Re: [LSF/MM/BPF TOPIC] HGM for hugetlbfs

Mike Kravetz <mike.kravetz@xxxxxxxxxx> · Thu, 8 Jun 2023 14:23:36 -0700

On 06/08/23 11:50, Yang Shi wrote:
> On Wed, Jun 7, 2023 at 11:34 PM David Hildenbrand <david@xxxxxxxxxx> wrote:
> >
> > On 08.06.23 02:02, David Rientjes wrote:
> > > On Wed, 7 Jun 2023, Mike Kravetz wrote:
> > >
> > >>>>>> Are there strong objections to extending hugetlb for this support?
> > >>>>>
> > >>>>> I don't want to get too involved in this discussion (busy), but I
> > >>>>> absolutely agree on the points that were raised at LSF/MM that
> > >>>>>
> > >>>>> (A) hugetlb is complicated and very special (many things not integrated
> > >>>>> with core-mm, so we need special-casing all over the place). [example:
> > >>>>> what is a pte?]
> > >>>>>
> > >>>>> (B) We added a bunch of complexity in the past that some people
> > >>>>> considered very important (and it was not feature frozen, right? ;) ).
> > >>>>> Looking back, we might just not have done some of that, or done it
> > >>>>> differently/cleaner -- better integrated in the core. (PMD sharing,
> > >>>>> MAP_PRIVATE, a reservation mechanism that still requires preallocation
> > >>>>> because it fails with NUMA/fork, ...)
> > >>>>>
> > >>>>> (C) Unifying hugetlb and the core looks like it's getting more and more
> > >>>>> out of reach, maybe even impossible with all the complexity we added
> > >>>>> over the years (well, and keep adding).
> > >>>>>
> > >>>>> Sure, HGM for the purpose of better hwpoison handling makes sense.
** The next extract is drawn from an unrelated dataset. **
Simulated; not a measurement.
{"formula": "Sb5O7I", "space_group": "P2_1/c", "property": "an insulator's quasiparticle gap, as photoemission measures it", "method": {"name": "G₀W₀, starting from the crystal as relaxed in r²SCAN+rVV10", "program": "dft", "settings": {"start": "r²SCAN"}, "as_run": ["G₀W₀ from r²SCAN, by the DFT code, on the structure that r²SCAN+rVV10 relaxed in the DFT code, with the screening's full dependence on frequency and without spin–orbit coupling or phonons."], "by_quantity": ["band gap, least direct gap: G₀W₀ from r²SCAN"], "in_general": "One step of many-body perturbation theory corrects a starting functional's band edges for screened exchange and correlation. Excitons, phonons and spin–orbit coupling, which usually lower absorption edges, are left out. Started from r²SCAN it averaged 0.1 eV above 24 simple solids' measured gaps, and started from HSE06 0.3, scattering by 0.2. From r²SCAN, shallow filled d levels left gaps too narrow, by 1.4 eV in CuCl and 0.5 in ZnO, probably partly because our basis is incomplete. The DFT code calculates the quasiparticle levels. Our own scripts extrapolate them in plane waves and k-points, interpolate the corrections onto the crystal's denser bands, and for heavy atoms may estimate spin–orbit coupling from its effect in r²SCAN."}, "notes": ["G₀W₀ from r²SCAN, by the DFT code, on the structure that r²SCAN+rVV10 relaxed in the DFT code, with the screening's full dependence on frequency and without spin–orbit coupling or phonons."], "caution": "Some of these results are doubtful; see the notes after them.", "values": {"band_gap_by_G₀W₀_from_r²SCAN_in_eV": 4.25, "least_direct_gap_by_G₀W₀_from_r²SCAN_in_eV": 4.29, "excess_of_the_least_direct_gap_over_the_band_gap_by_G₀W₀_from_r²SCAN_in_eV": 0.03}, "structure": {"cell": {"a": 6.77, "b": 12.652, "c": 13.475, "beta": 121.19}, "sites": [["Sb", "4e", 0.0424, 0.2363, 0.0963], ["Sb", "4e", 0.3268, 0.241, 0.4332], ["Sb", "4e", 0.3263, 0.5506, 0.0814], ["Sb", "4e", 0.3308, 0.548, 0.5721], ["Sb", "4e", 0.3441, 0.7438, 0.2581], ["O", "4e", 0.0189, 0.6116, 0.5025], ["O", "4e", 0.102, 0.6709, 0.0418], ["O", "4e", 0.3383, 0.2479, 0.5869], ["O", "4e", 0.3964, 0.6681, 0.4948], ["O", "4e", 0.4578, 0.633, 0.7147], ["O", "4e", 0.4754, 0.6164, 0.004], ["O", "4e", 0.4804, 0.1383, 0.2766], ["I", "4e", 0.0318, 0.0051, 0.7446]], "relaxed_in": "r²SCAN+rVV10", "starting_structure": "a measured one from the Crystallography Open Database"}, "notes_on_the_results": {"notes": ["Band gap by G₀W₀: 4.25 eV, indirect, from Γ to the zone-boundary point k = (0.5, 0, −1). The least direct gap is 4.29 eV, at Γ. Other k-points, in another valley or along a flat band, lie so near an edge in energy that whether the gap is direct is too close to tell. Taken at face value, the valence band is 0.01 eV lower at the zone-boundary point k = (0, 0, 0.5) than at Γ, and the conduction band is 0.03 eV higher at Γ than at the zone-boundary point k = (0.5, 0, −1). In r²SCAN+rVV10 the conduction-band bottom is at Γ, where G₀W₀'s band is too near its own bottom to tell which is lower. Here k is in the reciprocal axes of the conventional cell.", "In r²SCAN without rVV10, G₀W₀'s two edge states lie 3.00 eV apart. With bare exact exchange in place of r²SCAN's exchange and correlation they would lie 9.6 eV apart, so screening takes back 5.3 eV. The quasiparticles' weights Z are 0.78 at the top and 0.81 at the bottom.", "Convergence: 6 k-points, with the screening and the empty bands cut off at 100 eV, give an unconverged 4.13 eV. Extrapolating the mesh, from 2 and 6 points, changes that by +0.01 eV. Extrapolating the basis, by runs with harder PAW files and cutoffs of up to 260 eV on a coarser mesh, and by a remainder that is fitted to higher cutoffs in small cells, changes it by +0.11 eV. An edge lies between the mesh's points, where the correction is interpolated. The numerical error is about ±0.06 eV, mostly from the basis.", "Spin–orbit coupling narrows r²SCAN's gap by 0.18 eV, and with its effect on each edge G₀W₀ would give about 4.08 eV."], "on_the_method": {"caveats": ["An edge lies between the mesh's points, where the correction is interpolated. The numerical error is about ±0.06 eV, mostly from the basis."], "uncertainty_of_the_calculation": {"band gap": "0.06 eV"}}}, "run_times": {"this_calculation": ["G₀W₀@r²SCAN quasiparticle energies with their ground state, 2 runs (52 atoms, 2 k-points, 2,510 bands, 100 eV screening cutoff): 53 to 54 s each on 16 vCPUs (Intel Xeon).", "G₀W₀@r²SCAN quasiparticle energies with their ground state, 4 runs (52 atoms): from 60 s (2 k-points, 2,740 bands, 105 eV screening cutoff) to 22 min (2 k-points, 9,727 bands, 260 eV screening cutoff) on 60 vCPUs (AMD EPYC), summing to 30 min.", "r²SCAN+rVV10 single point with band energies, 2 runs (52 atoms, 12 k-points): 17 s (bands at 1 k-point) and 18 s (bands at 2 k-points) on 16 vCPUs (Intel Xeon).", "r²SCAN single point, 2 runs (52 atoms): 10 s (12 k-points) and 34 s (54 k-points) on 16 vCPUs (AMD EPYC).", "r²SCAN single point with band energies, 3 runs (52 atoms, 12 k-points): from 14 s (bands at 1 k-point) to 56 s (bands at 52 k-points) on 16 vCPUs, summing to 1.9 min.", "r²SCAN+SOC single point with band energies (52 atoms, 12 k-points, with a search for the band edges over many further k-points): 2.0 min on 16 vCPUs (Intel Xeon).", "Together these used 32 vCPU-hours."]}}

But
> > >>>>> hugetlb is probably 20 years old and hwpoison handling probably 13 years
> > >>>>> old. So we managed to get quite far without that optimization.
> > >>>>>
> > >
> > > Sane handling for memory poisoning and optimizations for live migration
> > > are both much more important for the real-world 1GB hugetlb user, so it
> > > doesn't quite have that lengthy of a history.
> > >
> > > Unfortuantely, cloud providers receive complaints about both of these from
> > > customers.  They are one of the most significant causes for poor customer
> > > experience.
> > >
> > > While people have proposed 1GB THP support in the past, it was nacked, in
> > > part, because of the suggestion to just use existing 1GB support in
> > > hugetlb instead :)
> 
> Yes, but it was before HGM was proposed, we may revisit it.
> 

Adding Zi Yan on CC as the person driving 1G THP.

> >
> > Yes, because I still think that the use for "transparent" (for the user)
> > nowadays is very limited and not worth the complexity.
> >
> > IMHO, what you really want is a pool of large pages that (guarantees
> > about availability and nodes) and fine control about who gets these
> > pages. That's what hugetlb provides.
> 
> The most concern for 1G THP is the allocation time. But I don't think
> it is a no-go for allocating THP from a preallocated pool, for
> example, CMA.

I seem to remember Zi trying to use CMA for 1G THP allocations.  However, I
am not sure if using CMA would be sufficient.  IIUC, allocating from CMA could
still require page migrations to put together a 1G contiguous area.  In a pool
as used by hugetlb, 1G pages are pre-allocated and sitting in the pool.  The
downside of such a pool is that the memory can not be used for other purposes
and sits 'idle' if not allocated.

Hate to even bring this up, but there are complaints today about 'allocation
time' of 1GB pages from the hugetlb pool.  This 'allocation time' is actually
the time it takes to clear/zero 1G of memory.  Only reason I mention is
using something like CMA to allocate 1G pages (at fault time) may add
unacceptable latency.

> >
> > In contrast to THP, you don't want to allow for
> > * Partially mmap, mremap, munmap, mprotect them
> > * Partially sharing then / COW'ing them
> > * Partially mixing them with other anon pages (MADV_DONTNEED + refault)
> 
> IIRC, QEMU treats hugetlbfs as 2M block size, we should be able to
> teach QEMU to treat tmpfs + THP as 2M block size too. I used to have a
> patch to make stat.st_blksize return THP size for tmpfs (89fdcd262fd4
> mm: shmem: make stat.st_blksize return huge page size if THP is on).
> So when the applications are aware of the 2M or 1G page/block size,
> hopefully it may help reduce the partial mapping things. But I'm not
> an expert on QEMU, I may miss something.
> 
> > * Exclude them from some features KSM/swap
> > * (swap them out and eventually split them for that)
> 
> We have "noswap" mount option for tmpfs now, so swap is not a problem.
> 
> But we may lose some features, for example, PMD sharing, hugetlb
> cgroup, etc. Not sure whether they are a showstopper or not.
> 
> So it sounds easier to have 1G THP than HGM IMHO if I don't miss
> something vital.

I have always wanted to experiment with having THP use a pre-allocated
pool for huge page allocations.  Of course, this adds the complication
of what to do when the pool is exhausted.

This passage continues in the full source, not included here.